Emaar may seek refinancing options: Rasmala

Published
By Vicky Kapur

UAE investment bank Rasmala on Wednesday cut the target price of Dubai-based real estate giant Emaar Properties on what it termed “weak international handovers outlook.” The bank, however, maintained a ‘Buy’ rating on the firm “as valuation looks attractive at current levels and Emaar currently trades near our recurring income portfolio valuation of Dh2.44”.

In addition, the bank said that it reckons Emaar will seek refinancing options to service Dh12.2 billion worth of debt repayments, planned capital expenditure and interest payments between now and the end of next year. “Emaar has debt repayments of about Dh6.7bn over 2H11-2012. We expect the company to incur capex of Dh2.6bn on its projects and operating expenses and interest cost of Dh2.9bn in the same period. Thus, the total cash requirement is Dh12.2bn in 2H11-2012,” analyst Saud Masud at Rasmala wrote in the report.
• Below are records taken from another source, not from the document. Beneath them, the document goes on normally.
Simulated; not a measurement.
{"formula": "Sr8AuGa2", "space_group": "C2/m", "property": "electric field gradients and quadrupole couplings", "method": {"name": "r²SCAN", "program": "dft", "known_error": "In our tests on 74 crystals, 83 quadrupole couplings of various elements lay typically 10% from the measured ones, and within 25% four times in five, though small ones can be far off."}, "notes": ["The gradients are for atoms at rest. Vzz is the tensor's principal value of largest size. A coupling is the size of eQVzz/h, for the isotope's tabulated quadrupole moment Q (Stone, IAEA, INDC(NDS)-0833, 2021). A site's number counts its element's sites in the structure's order. The gradients are calculated with harder PAW data than usual, which can change the gradients at elements other than Au by about a tenth.", "Spin–orbit coupling is left out, which can move the gradients at and beside Au. In our tests it moved some heavy elements' by next to nothing, and Bi's in Bi₂Se₃ by over half."], "caution": "Some of these results are doubtful; see the notes after them.", "values": {"sites": {"Sr1": {"Vzz_1e21_V_per_m2": -4.25, "asymmetry": 0.97, "isotope": "87Sr", "quadrupole_coupling_size_MHz": 31.3, "highest_NQR_line_MHz": 4.8}, "Sr2": {"Vzz_1e21_V_per_m2": -1.05, "asymmetry": 0.67, "isotope": "87Sr", "quadrupole_coupling_size_MHz": 7.76, "highest_NQR_line_MHz": 1.24}, "Sr3": {"Vzz_1e21_V_per_m2": 2.04, "asymmetry": 0.02, "isotope": "87Sr", "quadrupole_coupling_size_MHz": 15.1, "highest_NQR_line_MHz": 2.51}, "Sr4": {"Vzz_1e21_V_per_m2": 3.35, "asymmetry": 0.88, "isotope": "87Sr", "quadrupole_coupling_size_MHz": 24.7, "highest_NQR_line_MHz": 3.85}, "Ga": {"Vzz_1e21_V_per_m2": -4.91, "asymmetry": 0.7, "isotope": "69Ga", "quadrupole_coupling_size_MHz": 20.3, "highest_NQR_line_MHz": 10.9}}}, "structure": {"cell": {"a": 20.302, "b": 5.553, "c": 7.707, "beta": 106.22}, "sites": [["Sr", "4i", 0.0946, 0, 0.4327], ["Sr", "4i", 0.165, 0, 0.9629], ["Sr", "4i", 0.2891, 0, 0.6804], ["Sr", "4i", 0.4639, 0, 0.1988], ["Au", "2a", 0, 0, 0], ["Ga", "4i", 0.3136, 0, 0.2849]], "relaxed_in": "r²SCAN", "starting_structure": "a calculated one from the Alexandria database"}, "ground_state": {"method": "r²SCAN", "program": "dft", "energy_above_hull_meV_per_atom": 45, "magnetic_order": "none"}, "notes_on_the_results": {"notes": ["By Löwdin's projections, Au's d orbitals hold 9.67 electrons, and dxy + dx²−y² − (dxz + dyz)/2 − dz² is 0.00, with z along the axis of Vzz. These counts move charge from anions to cations, so they compare only between sites with like neighbours, and to about 0.03 electron. A positive imbalance makes Vzz more positive, but uneven p orbitals, which aren't counted, often outweigh it.", "At Sr1, Sr2, Sr3, Sr4 and Ga, a coarser mesh of k-points may change the gradient by up to a quarter, or by 0.04 × 10²¹ V/m² where it is small.", "Where the asymmetry is near 1, Vzz's sign and axis say little."]}, "run_times": {"this_property": ["r²SCAN single point with electric field gradients, 2 runs (11 atoms, 800 eV cutoff): 45 s (243 k-points) and 1.7 min (540 k-points) on 16 vCPUs (AMD EPYC).", "r²SCAN single point (11 atoms, 243 k-points): 19 s on 16 vCPUs (AMD EPYC).", "Together these used 45 vCPU-minutes."]}}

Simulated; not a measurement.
{"formula": "Tl2AuBr4", "space_group": "P4/mmm", "property": "refractive index and optical absorption", "method": {"name": "r²SCAN+rVV10 by independent particles, moved to HSE06's gap, without excitons, local fields, phonons or spin–orbit coupling", "program": "dft", "known_error": "We have no test on magnets, and in our tests on 54 other crystals with direct gaps over 1.2 eV, it missed the refractive index measured below the gap by 3% on average."}, "notes": ["The onsets share the error of HSE06's gap. We have no test on such magnets, and in our tests on 44 magnetic insulators of 3d metals HSE06 missed the measured gap by 0.7 eV on average.", "The remaining notes are on the crystal's structure and ground state.", "Without a U, the gap in r²SCAN+rVV10 of a compound with moments on an open d shell can be several times too narrow.", "r²SCAN+rVV10 can choose the wrong magnetic order, or give one to a crystal that really has none."], "caution": "Some of these results are doubtful; see the notes after them.", "values": {"refractive_index_at_long_wavelengths": 2.52, "electronic_permittivity": 6.37, "refractive_index_at_589_nm": 1.82, "refractive_index_at_589_nm_by_polarisation": {"across c": 1.68, "along c": 2.07}, "birefringence_at_long_wavelengths": 0.713, "birefringence_at_589_nm": 0.387, "abbe_number": null, "onset_of_direct_absorption_at_1_per_μm_eV": 1.41, "onset_above_band_gap_eV": 0.08, "onset_of_direct_absorption_at_10_per_μm_eV": 1.41, "direct_absorption_at_589_nm_per_μm": 0.18, "efficiency_of_an_ideal_solar_cell_0.5_μm_thick_by_direct_absorption_percent": 20.3}, "structure": {"cell": {"a": 7.497, "c": 4.186}, "sites": [["Tl", "2e", 0, 0.5, 0.5], ["Au", "1a", 0, 0, 0], ["Br", "4j", 0.2424, 0.2424, 0]], "relaxed_in": "r²SCAN+rVV10", "starting_structure": "a calculated one from the Alexandria database"}, "ground_state": {"method": "r²SCAN+rVV10", "program": "dft", "energy_above_hull_meV_per_atom": 45, "magnetic_order": "antiferromagnetic"}, "notes_on_the_results": {"notes": ["Every transition is moved up by 0.80 eV, which makes the least direct gap 1.41 eV, as in HSE06. The band gap in HSE06 is 1.32 eV, and without phonons nothing is absorbed between the two.", "The transition across r²SCAN+rVV10's least direct gap is forbidden or nearly so: its Kane energy 2|p|²/m is under 0.01 eV. No transition at that point up to 3.0 eV higher has a mean Kane energy of 1 eV. But absorption is strong just above that gap, so the transition across the least direct gap doesn't describe the edge.", "Up to 8 eV, the mean ε₂, smoothed by 0.1 eV, has peaks of 2.3 at 3.4 eV, 3.4 at 4.7 eV and 8.0 at 5.8 eV.", "Light of 589 nm lies above the direct gap, so the index there is the real part of a complex one, which we haven't tested and which can change fast with the wavelength. The mean index rises by 0.7614 from 656 to 486 nm, for an Abbe number of 1.1, which doesn't count, since the crystal absorbs at or near those wavelengths.", "Sunlight (AM1.5G) offers 35.4 mA/cm² above the band gap of 1.32 eV, of which a film 500 nm thick on a mirror, with no reflection at its front, absorbs 21.7 by direct transitions. With only the radiative loss of a perfect absorber with that gap, a film's efficiency would be 20.3%. That is as uncertain as the absorption near the edge.", "The shift exceeds the gap that it corrects, so the strength of the absorption near the edge is uncertain. Where that absorption is strong, the index is uncertain too, even at long wavelengths. In a magnet one shift for all transitions is crude, and those within an ion's own shell, which colour many such crystals, are missing. If p, d or f levels of Tl and Au form a band edge, spin–orbit coupling mixes them, which can brighten a weak or forbidden transition, though not one that parity forbids."]}, "run_times": {"this_property": ["HSE06 single point with band energies (14 atoms, 3×3×3 k-mesh, bands at 5 k-points, spin-polarised): 94 s on 16 vCPUs (Intel Xeon).", "r²SCAN+rVV10 single point with independent-particle optics (14 atoms, 96 k-points, 48-point k-mesh for the optics, 154 bands, k·p interpolation between the k-points, spin-polarised): 58 s on 16 vCPUs (Intel Xeon).", "r²SCAN+rVV10 single point with independent-particle optics (14 atoms, 96 k-points, 1 k-point for the optics, 24 empty bands, spin-polarised): 34 s on 16 vCPUs (Intel Xeon).", "Together these used 50 vCPU-minutes."]}}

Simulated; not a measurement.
{"formula": "InAlO3", "space_group": "P6_3/mmc", "property": "doping limits", "method": {"name": "r²SCAN supercells of the charged native defects, at one k-point, corrected for their size, and set against HSE06's band edges", "program": "VASP 6.6.1, with our DFT code for the band edges and the permittivity, and pydefect 0.10.1 for the correction", "known_error": "Where two crystals' limits differed by 0.75 eV or more, the one with the lower value had reached the higher measured carrier density in 26 of 26 p-type pairs, mostly against three oxides, and 36 of 47 n-type ones, and in wide gaps the limits can be too hopeful by 0.7 eV or more."}, "notes": ["The limits are from vacancies of In, Al and O; interstitial In, Al and O; the antisites O on Al, O on In, Al on O, In on O and In on Al. Net charges are in brackets, with any spin. With its electrons paired, each is taken at its usual charges, or, if it has none, at growing charges of both signs, up to one that is too great for it, and beyond 4 only as far as its ions' full charges lead. Unpaired electrons are tried where one of those states has a level for them. A listed state needn't be the defect's stable one anywhere in the gap, and at a high charge may include carriers that the host traps beside it. The supercell has 90 atoms, and its images lie 9.8 Å apart. There, at one mean-value k-point, away from Γ, VASP relaxed 99 defect structures with PBEsol, and then, with r²SCAN, each defect's best at each charge that it held. A relaxation stops, often at its first step in the second functional, once it is predicted to gain under 4 meV more in the first or 8 meV in the second, and that gain is counted. One that runs out of steps may have up to 50 meV left. The size correction (after Kumagai and Oba) uses a static permittivity of 8.9 to 11.7 by axis.", "A limit is the Fermi level at which the first of these native defects costs nothing, and says nothing of whether a dopant dissolves or is shallow.", "The remaining notes are on the crystal's structure and ground state.", "The gap in r²SCAN is typically 20 to 30% too narrow, by our tests."], "caution": "Some of these results are doubtful; see the notes after them.", "structure": {"cell": {"a": 3.251, "c": 11.871}, "sites": [["In", "2a", 0, 0, 0], ["Al", "2c", "1/3", "2/3", 0.25], ["O", "2b", 0, 0, 0.25], ["O", "4f", "1/3", "2/3", 0.0917]], "relaxed_in": "r²SCAN", "starting_structure": "a calculated one from the Materials Project"}, "values": {"host_band_gap_eV": 4.05, "p_type_limit_above_valence_band_eV": 0.68, "n_type_limit_below_conduction_band_eV": -0.75, "growth_for_these_limits": "the best for each doping", "are_only_lower_bounds": true}, "ground_state": {"method": "r²SCAN", "program": "our DFT code", "energy_above_hull_meV_per_atom": 32, "magnetic_order": "none"}, "notes_on_the_results": {"notes": ["Aligned by the mean electrostatic potential, HSE06's valence-band top lies 0.84 eV below r²SCAN's, and its conduction-band bottom 0.17 eV above r²SCAN's, whose gap is 3.05 eV with the supercell's settings. The chemical potentials are bounded by the crystal's competing phases, calculated in our DFT code with r²SCAN at 0 K, and by O₂ at 1000 K and 1 bar, with free energies from CODATA and the NIST-JANAF tables. Any lower form of its own formula is ignored. These energies put the crystal 32 meV per atom above its competing phases of other formulas, so it is taken as level with them, which narrows the chemical potentials' range or fixes them.", "p-type limit: 0.68 eV, counted from the valence-band top into the gap. With the Fermi level there, the O vacancy (2+) costs nothing. This is with chemical potentials, counted from the elements at 0 K, of −2.98 eV for In, −6.62 eV for Al and −1.10 eV for O, in equilibrium with O₂ gas at 1000 K and 1 bar, solid Al₂O₃ from the Materials Project and solid In₂O₃ from the Materials Project.", "In that growth, with the Fermi level at the valence-band top, the formation energies, in the order in which the donors would pin it, are −1.36 eV for the O vacancy (2+), 0.08 eV for interstitial Al (3+), 1.05 eV for Al on O (5+), 2.92 eV for In on O (5+), 2.69 eV for Al on O (4+, spin 1/2), 2.20 eV for interstitial In (3+), 2.94 eV for In on O (4+, spin 1/2), 1.07 eV for the O vacancy (+, spin 1/2), 3.30 eV for In on O (3+), 4.23 eV for Al on O (3+), 5.26 eV for interstitial In (2+, spin 1/2), 7.04 eV for In on O (2+, spin 1/2), 7.75 eV for Al on O (2+, spin 1/2), 5.98 eV for O on Al (+, spin 1), 7.01 eV for O on In (+, spin 1), 7.83 eV for interstitial In (+), 9.63 eV for In on O (+) and 11.11 eV for Al on O (+). Around the O vacancy (2+), its nearest Al (at first 1.88 Å away) moves about 0.35 Å outwards, and its 3 nearest In (at first 2.17 Å away) move about 0.15 Å outwards.", "n-type limit: −0.75 eV, counted from the conduction-band bottom into the gap, and so inside the band. Only with the Fermi level there would the In vacancy (3−) cost nothing. This is with chemical potentials, counted from the elements at 0 K, of 0.00 eV for In, −3.64 eV for Al and −3.08 eV for O, in equilibrium with elemental In, solid Al₂O₃ from the Materials Project and solid In₂O₃ from the Materials Project.", "In that growth, with the Fermi level at the conduction-band bottom, the formation energies, in the order in which the acceptors would pin it, are 2.24 eV for the In vacancy (3−), 2.44 eV for the Al vacancy (3−), 2.48 eV for interstitial O (2−), 4.18 eV for the Al vacancy (2−, spin 1/2), 4.31 eV for the In vacancy (2−, spin 1/2), 7.64 eV for O on Al (3−), 7.80 eV for O on In (3−), 3.89 eV for interstitial O (−, spin 1/2), 8.20 eV for O on Al (2−, spin 1/2), 8.56 eV for O on In (2−, spin 1/2), 8.29 eV for In on O (−), 9.60 eV for Al on O (−), 9.74 eV for O on Al (−) and 10.18 eV for O on In (−). Around the In vacancy (3−), its 6 nearest O (at first 2.17 Å away) move about 0.2 Å outwards.", "HSE06 often falls short in a gap this wide. DD-RSH-CAM, a hybrid whose exact exchange follows the crystal's screening in r²SCAN, puts the band edges 5.5 eV apart, by our DFT code and without spin–orbit coupling. In oxides that is often 0.5 eV or more too wide. With its edges in place of HSE06's, the same defects would give a p-type limit of 1.86 eV and an n-type limit of −0.43 eV. In our tests on four oxides and nitrides, published n-type limits lay within about 0.2 eV of DD-RSH-CAM's, and three p-type ones between the two hybrids'.", "O on Al (3+), O on Al (2+), O on In (3+) and O on In (2+) are left out, since each doesn't hold that charge here, and takes electrons from the valence band or from distant atoms. O on Al (5−), O on Al (4−), O on In (5−), O on In (4−), Al on O (3−), Al on O (2−), In on O (3−), In on O (2−), In on Al (2−) and In on Al (−) are left out, since each doesn't hold that charge here, and gives electrons to the conduction band or to distant atoms. Whether a defect holds a charge was tested only in PBEsol or r²SCAN, so a state that is left out might be held with the Fermi level between r²SCAN's band edge and HSE06's. Both limits lie beyond r²SCAN's own band edges, so such a state could pin the Fermi level sooner. One of the runs for O on In (5−) gave no usable energy, so a cheaper form may have been missed. A hole or an electron in a wide orbital that is made of a band's own states is taken to move with that band's edge from r²SCAN to HSE06. The formation energies above include that change, which is 0.17 eV for In on O (2+, spin 1/2). Far inside a band, a charge state that wasn't calculated can form first. So may one that the defect doesn't hold at the band's edge. Such a limit can therefore be too hopeful, by up to about 1 eV.", "A self-trapped hole in the perfect crystal, which isn't counted here, costs nothing with the Fermi level 0.68 eV above the valence-band top, so by this method it pins the Fermi level there first.", "The remaining notes are on the crystal's structure and ground state.", "An estimate puts this formula's other structure higher. It rests on a stored DFT result in our DFT code's r²SCAN+rVV10, shifted by a fit to the scale of our DFT code's r²SCAN. Only the shift depends on a structure that a learned potential relaxed."]}, "run_times": {"this_property": ["Our DFT code, r²SCAN single point (10 atoms, 98 k-points): 3 s on 4 vCPUs (AMD EPYC 9R45).", "Our DFT code, HSE06 single point with band energies (10 atoms, 72 k-points, bands at 1 k-point): 7 s on 16 vCPUs (AMD EPYC).", "Our DFT code, r²SCAN single point with band energies (10 atoms, 243 k-points, bands at 4 k-points): 6 s on 4 vCPUs (AMD EPYC 7R13).", "Our DFT code, r²SCAN DFPT Γ-point phonons, permittivity and Born charges with their ground state (10 atoms, 98 k-points, further k-points of its own for the field's response): 20 s on 4 vCPUs (AMD EPYC 9R45).", "pydefect, finite-size charge corrections, 132 runs: 1 to 3 s each on 4 vCPUs, summing to 4.7 min.", "Our DFT code, r²SCAN DFPT permittivity and Born charges with their ground state (10 atoms, 98 k-points, further k-points of its own for the field's response): 10 s on 4 vCPUs (AMD EPYC 9R45).", "Our DFT code, RPA@r²SCAN dielectric matrix at one q-point with its ground state (10 atoms, 9 k-points, 975 empty bands, 150 eV screening cutoff): 5 s on 16 vCPUs (AMD EPYC).", "Our DFT code, DD-RSH-CAM single point (10 atoms, 72 k-points): 9 s on 16 vCPUs (Intel Xeon).", "Our DFT code, DD-RSH-CAM's screened stand-in single point with band energies (10 atoms, 72 k-points, bands at 1 k-point): 36 s on 16 vCPUs (AMD EPYC).", "Its runs, timed or not, include those on the perfect crystal, and any on an element, but not those behind its hull of competing phases."]}}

“We expect Emaar to generate Dh7.7bn cash from its operations, which along with existing cash and FDs would result in a total liquidity of Dh12.9bn. Considering a minimum dividend payout of 10 per cent (Dh0.6bn), we estimate a total near-term refinancing requirement of about Dh1bn, although Emaar has denied recent media reports that the company is looking at financing options,” the investment bank said.

Rasmala also noted that Emaar has “a refinancing option of about Dh2.6bn in 2012, but any attempt to refinance beyond this could signal deeper stresses, which may lead us to revisit our thesis.” The bank expects the property major to continue to experience execution headwinds in light of the uncertain global macroeconomic environment.”

Therefore, it reckons Emaar’s “international handovers to materialise considerably below management guidance.” Rasmala cut its 2011-13 international handovers revenue forecasts by an average 20 per cent per year, resulting in total revenue forecasts declining by an average 6 per cent per year.

“Our international units delivery forecasts are 25 per cent below management guidance in 2011-13. We also lower our gross margin forecasts from property sales by 400bp. Our lower revenue and gross margin forecasts result in an average EPS downgrade of 13.5 per cent in 2011-13. However, we maintain Buy as current valuation looks attractive and we expect Emaar’s strong recurring income portfolio to act as a potential floor, accounting for 81 per cent of the target price and 92 per cent of the current price. Despite strong recurring income, the stock may remain challenged on headline macro risk, in our view,” it added.

The investment bank’s bear-case (worst-case) scenario implies a 24 per cent downside to Emaar’s current share price of Dh2.44 (target price Dh2.00) while its bull-case (best-case) scenario implies an upside potential of 40 per cent (target price Dh3.70) from the current price.